For better or for worse, my mind didn’t stop thinking about, the day, tomorrow, the past, the future… I am fucked! For brief moments I could just focus on the sensations and sound of the air going in and out through my nose… just for brief moments
My mind was quiet and has been since I started doing daily meditation.
was able to see just how many of my thoughts provoked anxiety.
it was easier to accept the action and it got quieter and more productive
Did not get it
Still trying to get it
Definitely different. All the other meditations I’ve done on here, you try to shut down the mind and focus on your breathing, but this one, you just let it run wild, and honestly, it was a nice change of pace,
It’s the first time I’ve actually just observed my thoughts without trying to get involved in the thinking. Very different.
It’s hard to see your thinking and not get caught up in it. Keep trying but notice how fleeting your thoughts are. Like leaves in the breeze, lots of them without any sense of purpose.
After listening to my heartbeat go down I could hear my thoughts clearer. But it felt like I was an outside observer. I just let them run wild. Not trying to control them.
I thought I had to give my brain something to think about until the moderator said to let it be still if my brain wanted to be, and that’s when all the stress actually started to come up which was good to see and hear
Hard to observe the thoughts in a detached manner. It will take more practice to do that easily. Plus I’ve gotten pretty good at shooing away thoughts before they come, so I’ll have to suppress that.
Felt good to just let the thoughts happen instead of fighting them. I felt calmer, more positive and more in control after
Towards the end the imagery reflected some panic
I found it a little tough to simply observe but il get there
Today’s was alot more calm than past sessions, more than likely due to having a stress free weekend. But enjoyable none the less, hopping between thoughts without feeling overwhelmed. Satisfied if I had to just use one word.
This was interesting in that all other mindfulness meditations I’ve done have all said to come back to the breath and refocus vs. just letting your mind wander—but notice it wander.
Took a few minutes to fully observe but towards the end I felt more in control of my thoughts and anything that went through my mind!

· · · · ·

> [What the task requires] State what fleeting thoughts are compared to in the comments on observing thoughts during meditation.

> [Supplied information]
· · · · ·

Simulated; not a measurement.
{"title": "HF splitting its H–F bond, from starts over Ga and O, on amorphous InGaZnO₄ with 6.9 OH per nm²", "sort": "an etchant's dissociation", "process": "chemical etching, by neutral molecules or atoms in a vacuum, with no ions, light or solvent", "equation": "the surface + HF(g) → F (on 1 Ga) + H (on 1 O)", "notation": "A star marks an atom that is bound to the rest of the solid, a dot a dangling bond, and (g) one molecule or atom in the gas.", "surface": "amorphous InGaZnO₄ with 6.9 OH per nm².", "molecules": ["HF, hydrogen fluoride"], "series": [{"series": "A molecule parts over two of the surface's atoms (the proton's relay: none; the surface: amorphous InGaZnO₄ with 6.9 OH per nm²; the atoms to which its halves are drawn: Ga and O)", "what_changes": "the etchant", "here": "HF"}, {"series": "A molecule parts over two of the surface's atoms (the etchant: HF; the proton's relay: none; the atoms to which its halves are drawn: a cation and O)", "what_changes": "the surface and its site", "here": "amorphous InGaZnO₄ with 6.9 OH per nm²; Ga and O"}], "method": {"slab": "The slab was cut from a glass that the learned potential PET-MAD-S 1.6 quenched from the melt, and that r²SCAN+rVV10 relaxed to zero stress. Its lower part is held, and carries three split water molecules. That potential placed the water, and annealed the slab, and r²SCAN+rVV10 then chose among several forms. For this record DFT relaxed all but the 49 held atoms of the slab's 105 (Ga₁₂In₁₂Zn₁₂H₁₄O₅₅), in a periodic cell of 10.83 by 10.76 Å at 88° (1.16 nm²) that is 25 Å high.", "dft": "Plane-wave PAW DFT, with a cutoff of 570 eV (around which the plane waves fade out), the Γ point alone, Gaussian smearing of 0.01 eV and a dipole correction. Each gas is one molecule in a box, at the same cutoff. Structures were converged on r²SCAN+rVV10's own forces, to 0.03 eV/Å unless a doubt says otherwise, by our optimiser, in which a learned potential only chooses the next point. Each energy is then a single point with a search for lower electronic states, magnetic ones included. The values in HSE06-D3(BJ), rev-vdW-DF2, RPBE and ωB97M-V are such single points on r²SCAN+rVV10's structures, and not those methods' own minima or saddles. RPBE has no dispersion term, so can put a state that dispersion binds, as it does a large adsorbed molecule, far too high.", "search": "Paths were searched with the potential PET-MAD (PET-MAD-S 1.6, learned from r²SCAN without spin), with D3(BJ) added. From 8 choices of reacting atoms it relaxed 179 poses with the bonds half made, tried to climb from 28 of them to saddles, and drove the bonds from 16 other starts, and found 17 paths, repeats included. 5 of the lowest paths were then tried in DFT. The record gives one that runs downhill from the gas if there is one, and otherwise the lowest, preferring those without side reactions. Each saddle has a negative curvature in DFT, and was followed down on both sides. A lower path, or another reaction altogether, may exist. Any barrier between the gas and the path's start wasn't searched for in DFT. Beside those counts, a second search from 40 new starts, with another learned potential, offered DFT two further paths.", "zero_point_terms": "They are harmonic, from the vibrations of 9 atoms at and around the reacting bonds, with all the others held.", "warnings": "The optimiser's points go through the program's interface for dynamics, which can warn of a trajectory's energy whenever the search jumps to an unrelated structure. A real change of electronic state at a given structure shows against its single point, and is then listed as a doubt."}, "known_errors": ["This sort of step hasn't been checked against measurements. Where 19 saddles from the same search were set against experiments, mostly for small molecules on silicon and metals, r²SCAN+rVV10's energy from the gas was off by 0.38 eV on average (76% of their mean size), and too low in 18.", "In a random 32 steps with a whole barrier, a harder search from another seed moved that by a mean 0.02 eV (2%), and lowered no highest saddle by over 0.05 eV. Of eight with a partial or stray path, it lowered one by 1.05 eV (75% of those barriers' mean). Of 11 with no barrier, it gave a saddle in one. Of 127 steps that were searched with several choices of relay for the proton, which can't change the reaction energy, missed lower forms made that differ by over 0.1 eV (15% of its mean size) in seven, and by over 0.4 eV in two.", "Energies are electronic ones, extrapolated to no smearing, with no zero-point, thermal or entropy terms and no spin–orbit coupling. They hold for this slab and coverage, and the slab's size wasn't varied for this case.", "The starting slab is metastable: another search found a form of it 0.44 eV a cell lower in r²SCAN+rVV10. Where a step also lets the slab relax towards such a form, its energies include that gain."], "doubts": ["This is one patch of 1.2 nm² of one glass, whose sites differ from each other and from other patches'."], "reacting_bonds": {"mechanism_searched": "The molecule's F is drawn towards Ga, but may end elsewhere. Its H is drawn towards O, but may end elsewhere.", "site_and_mechanism": "over two bonded atoms", "bonds_to_break": ["F106–H107"], "pairs_that_the_search_drew_together": ["Ga70–F106", "O77–H107"]}, "outcome": "One saddle was found on the path.", "values": [{"quantity": "barrier", "definition": "The energy of the saddle less that of the adsorbed complex. The path itself starts 0.16 eV above the latter, and no barrier between those two was calculated.", "eV": {"r²SCAN+rVV10": 0.27, "HSE06-D3(BJ)": 0.4, "rev-vdW-DF2": 0.34, "RPBE": 0.47, "ωB97M-V": 0.34}, "agreement": "The slab's 4 methods with dispersion span 0.13 eV, or 48% of r²SCAN+rVV10's value.", "zero_point_term_to_add_eV": {"r²SCAN+rVV10": -0.06}}, {"quantity": "saddle's energy from the gas", "definition": "The energy of the saddle less that of the reactants apart. It's negative where the saddle lies below the gas's level.", "eV": {"r²SCAN+rVV10": -0.55, "HSE06-D3(BJ)": -0.39, "rev-vdW-DF2": -0.43, "RPBE": -0.04, "ωB97M-V": -0.41}, "agreement": "The slab's 4 methods with dispersion agree on the sign, and span 0.16 eV, or 29% of r²SCAN+rVV10's value. RPBE, without dispersion, has the same sign as r²SCAN+rVV10.", "zero_point_term_to_add_eV": {"r²SCAN+rVV10": 0.02}}, {"quantity": "reverse barrier", "definition": "The energy of the saddle less that of the path's end.", "eV": {"r²SCAN+rVV10": 0.42, "HSE06-D3(BJ)": 0.39, "rev-vdW-DF2": 0.33, "RPBE": 0.27, "ωB97M-V": 0.47}, "agreement": "The slab's 4 methods with dispersion span 0.14 eV, or 33% of r²SCAN+rVV10's value.", "zero_point_term_to_add_eV": {"r²SCAN+rVV10": -0.09}}, {"quantity": "adsorption energy", "definition": "The energy of the adsorbed complex less that of the reactants apart. It's negative where the gas binds, before it reacts. Only places near the reacting sites were searched.", "eV": {"r²SCAN+rVV10": -0.82, "HSE06-D3(BJ)": -0.78, "rev-vdW-DF2": -0.77, "RPBE": -0.51, "ωB97M-V": -0.75}, "agreement": "The slab's 4 methods with dispersion agree on the sign, and span 0.07 eV, or 9% of r²SCAN+rVV10's value. RPBE, without dispersion, has the same sign as r²SCAN+rVV10.", "zero_point_term_to_add_eV": {"r²SCAN+rVV10": 0.07}}, {"quantity": "reaction energy", "definition": "The energy of the path's end less that of the reactants apart. It's negative where the step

· · · · ·

> [Written response] Leaves in the breeze, lots of them without any sense of purpose.